In the forum thread about Notifier in fault tolerance, what line does Kalyan say to add to $specroot/Notifier/.alarmrc on both servers?

Text segment:
↓↓↓

DX NetOps

  • 1.  Notifier in Fault Tolerance

    Posted Mar 11, 2015 04:58 AM

    I have a Spectrum 9.3 in fault tolerance and distributed environment.

    The Notifier is running in one of the SpectroServer principal, and send the alarms for all landscape. I´m not sure what is the best change to configure the Notifier in the redundancy situation.

     

    I have saw other people that have put the "if " condition in the scripts on the secondary SS, and if the hostname in the alarm is the first SS, the script of Notifier say "nothing to do". I think this could send for the alarms in the other landscape the same mail from the primary and secondary SS.

     

    I have three SANM applications, with three SANM policies and three setscripts in the principal SS. In the secondary SS I copied the NOTIFIER directory from the primary SS. I did not put to run the three notifier process in the secondary because I think this could send the alarma mails for duplicated as I already said. I need to found the way to the secondary send mails only when the SS principali is down, and its work for the other landscape, and with the three application SANM...

     

    Any idea?

     

    Saludos,

    Susana



  • 2.  Re: Notifier in Fault Tolerance
    Best Answer

    Posted Mar 12, 2015 02:02 AM

    Hello Susana,

     

    May be you can use the precedence attribute instead of hostname

     

    1.Primary spec DB will have precedence 10 (attribute 0x12c0a in every model)

    2.Assume your secondary Spectrum is precendence 20

    3.On both servers add this to $specroot/Notifier/.alarmrc

    EXTRA_ATTRS_AS_ENVVARS=0X12C0A

     

    4.In setscript and clearscript in the bit just after

     

    if [ "$SENDMAIL" = "True" ]

    then

    RECIPIENTS=$VARFORMAIL

    ........."

    RECIPIENTS="NotificationData/RepairPerson"

    fi

     

    On primary add this -

    if [[ "$SANM_0X12C0A" = "20" ]]

    then

    echo "SS Secondary is running"

    echo "Precedence = $SANM_0X12C0A"

    exit 0

    fi

     

    On secondary add this

     

    if [[ "$SANM_0X12C0A" = "10" ]]

    then

    echo "SS Primaryis running"

    echo "Precedence = $SANM_0X12C0A"

    exit 0

    fi

     

    save the set script and recycle Alarm Notifier

     

    Outcome:

     

    whenever an alarm is generated ,the model in the DB is checked and the attribute 0x12x0a is read - if its 10 (primary server precedence) then Primary Alarm notifier sends the email and secondary will write a line to the notifier log file saying primary is running

     

    If 0x12x0a is 20 then Seconday server Alarm notifier will send the mail and the primary would write to the notifier file saying secondary is running

     

    HTH

     

    Kalyan



  • 3.  Re: Notifier in Fault Tolerance

    Posted Mar 16, 2015 11:00 AM

    Thank you, your idea has been very helpful for me!!

     

    Regards!

     

    Susana



  • 4.  Re: Notifier in Fault Tolerance

    Posted Dec 14, 2015 06:25 PM

    We handled this a little differently.  We wanted to account for the case where the AlarmNotifier process could die or fail even when the SpectroSERVER process was still running (a situation we've seen on numerous occasions, particularly with default type logging when NOTIFIER.OUT exceeds 2GB).  Also note, we have a very large distributed Spectrum environment (over a dozen primary and over a dozen fault-tolerant SpectroSERVERS).

↑↑↑

Provided records:
↓↓↓

DFT results

compound & symmetry & system & theory & remark & result \\
\hline
coherent, periodic (110) multilayer of perovskite-phase SrTiO$_{3}$ and BaTiO$_{3}$ & - & repeated bilayer of 2 and 2 cation planes, free of stress, monoclinic space group Pc & r2SCAN+rVV10 & not checked against measurements & effective coordination number of Ba 11.9; largest displacement of Ba from its ideal site 0.07 Å; mean bond length of Ti 1.954 Å; shortest bond of Ti 1.869 Å; effective coordination number of Ti 5.6; largest displacement of Ti from its ideal site 0.14 Å \\
wurtzite AlN with Mg and Hf substituting for 12.5% and 12.5% of all cations, respectively, and successively filling neighboring (0001) planes & - & Al$_{36}$Mg$_{6}$Hf$_{6}$N$_{48}$ supercell, cell shape and volume relaxed to zero stress & PBEsol & the same calculation in r2SCAN+rVV10 missed its lab check & electromechanical coupling kt² 6.5 % \\
oxygen vacancy near the a-SiO$_{2}$/a-InGaZnO$_{4}$ interface (model 2) & - & 1.8 Å into the amorphous SiO2 from interface 1, total charge 0, reaction: Si-Si + HF → Si-F + H-Si & r2SCAN+rVV10 & one path at one site in one model; may include a change elsewhere in the stack; the reactants have a lower arrangement; not checked against measurements & forward barrier 0.97 eV; reaction energy (final less initial state) -2.87 eV \\
amorphous indium gallium zinc oxide with an atomic ratio of In:Ga:Zn = 1:3:2 & - & Ga atom (with a share of the trapped electrons; neighbours O at 1.90, 1.91 and 1.95 Å; nearest metal Zn at 2.36 Å; 3.81 Å from the defect) at an O vacancy holding one H (charge -1; as H on metal; the missing O was bonded to 2 In, 1 Ga and 1 Zn; nearest metals Ga at 1.8 Å, In at 1.9 Å, Zn at 2.6 Å, In at 3.0 Å and Ga at 3.6 Å) & HSE06 ΔSCF on r2SCAN geometries & not checked against measurements; a learned potential made the glass; it may ionize in a larger cell; metals trap two of the electrons, and in HSE06 such forms are almost never as stable as charge +1; without the cell's charged background, about 0.2 eV higher per unit of positive charge & core-level Ga 2p binding-energy shift (relative to its element's mean in the defect-free film) -1.42 eV \\
amorphous indium gallium zinc oxide with an atomic ratio of In:Ga:Zn = 2:1:2 & - & Zn atom (bonded to 4 O; 3.57 Å from the defect) at interstitial H (charge -1; as H on metal; nearest metals Zn at 1.6 Å, In at 2.0 Å, Zn at 2.8 Å, Zn at 3.5 Å and Zn at 3.6 Å) & r2SCAN & not checked against measurements; a learned potential made the glass; usually not the lowest form at this charge; without the cell's charged background, about 0.2 eV higher per unit of positive charge; with the core hole its sign may differ & initial-state Zn 1s binding-energy shift (relative to its element's mean in the defect-free film) -0.13 eV; initial-state Zn 1s binding-energy shift (relative to the same atom without the defect) -0.04 eV \\
SiO$_{2}$(101) (α-cristobalite, single SiOH: 4.9 nm⁻²) & - & C atom (in C7H11HfN; bonded to H, 2 C and Hf; one of 5 alike) of the adsorbed product of the step O-Hf(C5H5)(NMe2)2* + H → O-Hf(C5H5)(NMe2)* + HNMe2 (earlier: HfCp(NMe2)3 binds at O-H and loses NMe2 as HNMe2), θ = 0.61 nm⁻² & r2SCAN on r2SCAN+rVV10 geometries & the product may have lower forms & Bader charge of C (ground state) -0.14 e; Bader charge of C (with the core hole, counting its charge) -1.29 e; adsorbate's gain of Bader electrons with the core hole (which overstates the charge transfer) 0.14; range of the initial-state C 1s shifts over the like atoms (highest less lowest) 0.24 eV \\
gas-phase dissociation Si(O)HMe → SiHMe + O & - & - & B2GP-PLYP-D3(BJ)//ωB97X-D3(BJ) & not checked against measurements & bond dissociation energy at 0 K 6.50 eV \\
clean TiN (100) facet & - & MoO2Cl2 adsorbed, 1.16 nm² supercell & rev-vdW-DF2//r2SCAN+rVV10 & not checked against measurements & molecular adsorption energy (negative if bound) -4.16 eV \\
low-density a-InGaZnO$_{4}$ (ρ = 4.75 g/cm³) & - & O atom (neighbours Zn at 2.04 Å (which has 4 O), In at 2.11 Å (5 O), In at 2.15 Å (6 O), In at 2.20 Å (5 O)), quenched, defect-free, sample ID 5 & r2SCAN ΔSCF & not checked against measurements; a learned potential made the glass & core-level O 1s binding-energy shift (relative to its element's mean in the defect-free film) -0.28 eV \\
the gas-phase reaction SnH3Br → SnH2Br + H & - & - & a collision-limit estimate on ωB97M-V//PBE0-D3(BJ) & not checked against measurements & log10 of an upper bound on the high-pressure rate constant in s⁻¹ (200 °C) -16.9; log10 of an upper bound on the high-pressure rate constant in s⁻¹ (300 °C) -10.9; log10 of an upper bound on the high-pressure rate constant in s⁻¹ (400 °C) -6.7 \\
TiSi$_{2}$ & #70 & Hf solute, chemical-potential range limited by precipitation of the pure elements or by vacancies forming spontaneously, without other compounds as competing phases & optB86b-vdW on r2SCAN geometries & the same calculation in r2SCAN missed its lab check; this route is in doubt & equilibrium activation energy of diffusion by Ti vacancies, from its most stable site (Ti-rich) 7.73 eV; equilibrium activation energy of diffusion by Ti vacancies, from its most stable site (Si-rich) 6.08 eV \\
Cl-covered Si(001)-2×1 & - & reaction H(g) + Cl* → HCl(g) (abstraction by a radical) at a surface Ge atom next to Si, 2.36 nm² surface cell & transition-state theory on HSE06-D3(BJ)//r2SCAN+rVV10 with a CCSD(T) cluster correction & r2SCAN+rVV10 missed its lab check on barriers & log10 of the rate of crossing the barrier in s⁻¹ (from the gas at 1 Torr, per free site, 400 °C) 4.2; log10 of the rate of crossing the barrier in s⁻¹ (from the gas at 1 Torr, per free site, 600 °C) 4.7; log10 of the rate of crossing the barrier in s⁻¹ (from the gas at 1 Torr, per free site, 800 °C) 5.0; log10 of the rate of crossing the barrier in s⁻¹ (from the gas at 1 Torr, per free site, 1000 °C) 5.2 \\
single Cu atom on free-standing graphene with a six-atom vacancy (one ring removed) whose 6 edge atoms are substituted by O & - & activated state for permeation through the membrane & r2SCAN+rVV10 & - & distance from the sheet's mid-plane 0.00 Å; Bader charge of Cu 0.34 e; shortest Cu-O distance 2.23 Å; deformation energy of the sheet 0.03 eV \\
atomic B adsorbed on Ir(111) & - & - & rev-vdW-DF2 & - & net Bader charge on the adsorbate 0.39 e; work function change on adsorption (one adsorbate per 1.03 nm²) -0.02 eV; highest harmonic wavenumber of the adsorbate 603 cm-1 \\
OH-terminated MgO(111) with a bridging OH density of 13.1 nm⁻² & - & surface O atom (bonded to 2 H; accepting 2 H bonds from O, donating an H bond to F; 2.3 Å above the adsorbate-free surface's top heavy atom) beside reacted HF (split into F (on Mg) and H2O (with OH from the slab, with no bond to the surface)), θ = 1.09 nm⁻² & r2SCAN on r2SCAN+rVV10 geometries & other products may be lower & Bader charge of O (ground state) -1.28 e; Bader charge of O (with the core hole, counting its charge) -0.81 e \\
W_6 cluster on the clean TiC(100) surface & - & lowest-energy non-flat-lying structure & r2SCAN+rVV10 & - & shortest W-W distance within the cluster 2.49 Å; shortest distance to a surface C atom 1.93 Å; net Bader charge on the cluster 1.19 e; net Hirshfeld spin moment on the cluster 1.1 μB; adhesion energy against the free cluster frozen in this shape (positive if bound) 16.29 eV \\
bcc-Mo Σ19 (116)[1$\bar{1}$0] symmetric tilt grain boundary containing Cl & - & solute concentration per unit boundary area: 1.63 nm⁻² & RPBE & the same calculation in r2SCAN missed its lab check & segregation energy from its most stable site in bulk Mo (negative if bound) (most stable site) -2.79 eV \\
gas-phase ion-pair formation e⁻ + EtSH → CH2SH⁺ + CH3⁻ + e⁻ & - & parent molecule: ethanethiol & ωB97M-V//ωB97X-D3(BJ) & not checked against measurements & thermochemical threshold energy at 0 K 11.00 eV \\
gas-phase reaction MgCp2 + NH3 → MgCp(NH2) + CpH & - & - & ωB97M(2)//PBE0-D3(BJ) & not checked against measurements; the saddle lies below the separated products; the barrier from the reactants' complex may be much higher & activation enthalpy at 298 K (one step, from separated reactants) 83.0 kJ/mol \\
HfCl$_{4}$ on a fluorinated β-Ga$_{2}$O$_{3}$(010) slab with 2.9 terminal and 8.7 bridging F per square nanometre & - & coverage 0.73 per nm², reacted: split into HfCl3 (on F and Ga) and Cl (on Ga), 1 Hf-Cl bond opened & ωB97M-V//r2SCAN+rVV10 & not checked against measurements; the surface is metastable, as it has a lower form; other products may be lower & reactive adsorption energy from the gas (negative if exothermic) -2.51 eV \\
clean Cu(111) surface & - & intact adsorbed acetic acid, θ = 1.14 nm⁻² & r2SCAN on r2SCAN+rVV10 geometries & - & work function with the adsorbate 3.79 eV \\
layered hexagonal (held flat) GaN with Ca on 12.5% of the cation sites and Ti on 12.5% of the cation sites & - & stress-free, one quasi-random Ga36Ca6Ti6N48 cell & r2SCAN+rVV10 & - & mean Bader charge of Ga 1.67 e; mean Bader charge of Ti 2.06 e; mean Bader charge of Ca 1.43 e; mean Bader charge of N -1.69 e \\
gas-phase dissociation Nb(NEt2)2⁺ (rearranged) → Nb(NEt2) + NEt2⁺ (rearranged) & - & - & ωB97M-V//ωB97X-D3(BJ) & not checked against measurements & dissociation energy at 0 K 3.29 eV \\
C$_{2}$H$_{2}$ on hydroxylated monoclinic HfO$_{2}$($\bar{1}$11) with 2.3 terminal and 2.3 bridging OH per nm² & - & molecular adsorption, coverage 0.76 nm⁻² & r2SCAN+rVV10 in VASP & not checked against measurements; a bond of the surface opens & adsorption energy (negative if bound) -0.73 eV \\
breaking of the Ge-O bond in a cluster model of GeO$_{2}$, Ge(OH)$_{2}$F-OGe(OH)$_{3}$, on reaction with OH⁻ in the aqueous phase & - & associative attack at 1 molar etchant, with 3 more water molecules included explicitly & ωB97M-V/SMD//B3LYP-D4 & this method missed its lab check & Gibbs energy barrier at 25 °C (largest rise from the reactants or any minimum reached first) 57.6 kJ/mol; log10 of the Eyring rate per bond in s⁻¹ (25 °C, 1 mol/L of etchant) 2.7 \\
Mg-Zr co-doped wurtzite Al$_{0.75}$Sc$_{0.25}$N with 8.33% Mg and 8.33% Zr on the cation sites & - & stress-free, Al$_{28}$Sc$_{12}$Zr$_{4}$Mg$_{4}$N$_{48}$ SQS supercell, one configuration & r2SCAN & - & static permittivity perpendicular to c (at fixed strain) 9.76; static permittivity along c (at fixed strain) 14.01 \\
aqueous cleavage of the Si-O bond of Si(OH)2-O in the ring Si(OH)2O(SiH2O) (a cluster model of strained SiO2) by F⁻ & - & associative attack at 1 molar etchant, with 3 more water molecules included explicitly & LC-ωPBE-D3(BJ)/SMD//B3LYP-D4 & this method missed its lab check & Gibbs energy barrier at 25 °C (largest rise from the reactants or any minimum reached first) 31.3 kJ/mol; log10 of the Eyring rate per bond in s⁻¹ (25 °C, 1 mol/L of etchant) 7.3 \\
single adatom of Mo on the Rh(111) substrate capped with one pseudomorphic Ru layer & - & - & r2SCAN+rVV10 & not checked against measurements; the program warned about an electronic state; the slab's magnetism may be an artefact; the added element's arrangement is assumed & hopping diffusion barrier in the easiest direction 0.500 eV \\
gadolinium-doped wurtzite AlN (8.33% of cation sites) & - & stress-free, Al$_{44}$Gd$_{4}$N$_{48}$ SQS supercell, one configuration, monodomain & r2SCAN & not checked against measurements & elastic constant C11 353 GPa; elastic constant C12 137 GPa; elastic constant C13 112 GPa; elastic constant C33 334 GPa; elastic constant C44 107 GPa \\
gas-phase oxidative addition Ir(hfac)(CO)2 + H2 → IrH2(hfac)(CO)2 & - & hfac: hexafluoroacetylacetonate & ωB97X-D3(BJ) & - & reaction entropy at 298 K and 1 bar -108.0 J/(mol K); zero-point contribution to the reaction enthalpy 18.7 kJ/mol \\
the reaction Ti(N(CH3)2)2Cl2* + H* → Ti(N(CH3)2)2Cl* + HCl* on Al-terminated γ-TiAl(110) & - & - & rev-vdW-DF2 & this method missed its lab check & activation barrier from the separately adsorbed reactants 2.37 eV \\
sinoite (Si$_{2}$N$_{2}$O) & - & oxygen divacancy (V$_\text{O}$–V$_\text{O}$), charge -1, spin 1/2, about Cs symmetry, nucleus: N with 3 Si at 1.72 to 1.76 Å, 1.76 Å from the atom with the most spin, mean of 2 alike & HSE06 & - & net p spin on the atom (in its PAW sphere) 0.005 electrons \\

↑↑↑

Solution to the exercise: EXTRA_ATTRS_AS_ENVVARS=0X12C0A